# Course Notes for lecture 4, ECE301 Fall 2008, Prof. Boutin

Note: these were taken by students: they are NOT the official instructor's notes. Watch out for typos and mistakes!

## Periodic Functions

The definition of a periodic function given in class is as follows:
The function x(n) is periodic *if and only if* there exists an integer N such that x(n+N) = x(n).

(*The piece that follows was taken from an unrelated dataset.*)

Calculated properties

Calculations on the gas-phase dissociative ionization e⁻ + GaH(NH3) → Ga(NH3) + H⁺ + 2 e⁻ with PBE0-D3(BJ)//ωB97X-D3(BJ) (remark: not checked against measurements) yield a 0 K thermochemical threshold energy of 16.35 eV. Calculations on the gas-phase reaction SiMe2(NMe2)2 + H2O → SiMe(NMe2)2(OH) + CH4 with ωB97M(2)//PBE0-D3(BJ) yield an enthalpy of reaction at 298 K of -115.9 kJ mol⁻¹. Calculations on the reaction O-H* + O-WF5* → (O)2WF4* + HF (later ligand exchange; following O-H* + WF6 → O-WF5* + HF; the grafted W is bonded to one O of the surface) on amorphous SiO2 with 4.1 OH groups per square nanometer (1.45 nm² cell) with ωB97M-V//r2SCAN+rVV10 (remark: not checked against measurements; one patch of a glass that a learned potential made) yield a ΔE_rxn (separated products) of 0.73 eV, an energy change of reaction to the separated products at the most favorable site identified of 0.69 eV, a reaction energy, final state = products on the surface before desorption of 0.37 eV and a desorption energy of the volatile product of 0.36 eV. As measured, Ru2Si3 (Pbcn) has a volume of 13.45 Å³/atom (diffraction). Calculations on ruthenium sesquisilicide (No. 60) with rev-vdW-DF2 yield a V/N of 13.9 Å³/atom. With DD-PBE0, we obtain for H at an interstitial site in amorphous Ga-Zn oxide (Ga:Zn = 1:5 at. ratio) (150-atom sample no. 1, Fermi level at the conduction band minimum, against ½H2) (remark: a learned potential made the glass; not checked against measurements) a minimum formation energy among the sites for charge +1 of -0.46 eV and a minimum formation energy across sites in the -1 charge state, excluding non-hydride configurations at -1 of -0.45 eV. With ωB97X-D3(BJ), we obtain for gaseous Mo(CO)5(OH2) (name: aquapentacarbonylmolybdenum) a ZPE of 1.804 eV. Calculations on an O atom (bonded to 2 Si at 1.61 to 1.62 Å with an angle of 144°; 5.9 Å into the amorphous SiO2 from the interface) in a stack of layer of (100)-oriented o-Hf0.5Zr0.5O2 with an amorphous SiO2 underlayer with r2SCAN ΔSCF on HSE06 geometries (remark: atoms' shifts narrowly missed their lab check; one small model of the interface; the alloy is an ordered stand-in; includes this model's interface dipole) yield an O 1s BE shift (vs. mean line inside orthorhombic Hf0.5Zr0.5O2) of 2.10 eV. Calculations on a free film of polar orthorhombic (Pmn21) HfO2 (with water at a chemical potential of -1.5 eV from a free molecule's energy at 0 K, from bulk and surface energies alone) with PBEsol on r2SCAN+rVV10 geometries (remark: the same calculation in r2SCAN+rVV10 missed its lab check; rough under about 2 nm) yield a thickness below which it is more stable than the monoclinic (P21/c) phase (at that phase's density) of 0.85 nm.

The value of N is called the "period".

As an example, we can use the function $ x(n) = e^{\omega_0 j n} $. To prove this, we do the following:

$ x(n+N) = x(n) $

$ e^{\omega_0 j (n+N)} = e^{\omega_0 j n} $

$ e^{\omega_0 j n} e^{\omega_0 j N} = e^{\omega_0 j n} $

$ e^{\omega_0 j N} = 1 $

$ \cos(\omega_0 N) + j\sin(\omega_0 N) = 1 $

---Which is true if:

$ \omega_0 N = k2\pi $ (where k is an integer)

---at some point.

This leads to the conclusion that if $ {\omega_0 \over 2\pi} = {k \over N} $

or, put another way, $ {\omega_0} \over {2\pi} $ is a rational number, then the function is periodic.

Put yet another way: if the equation is of the form $ e^{\omega_0 j n} $ and $ \omega_0 $ is made up of $ \pi $ and a rational component (contains no irrationals besides $ \pi $) then the function is periodic.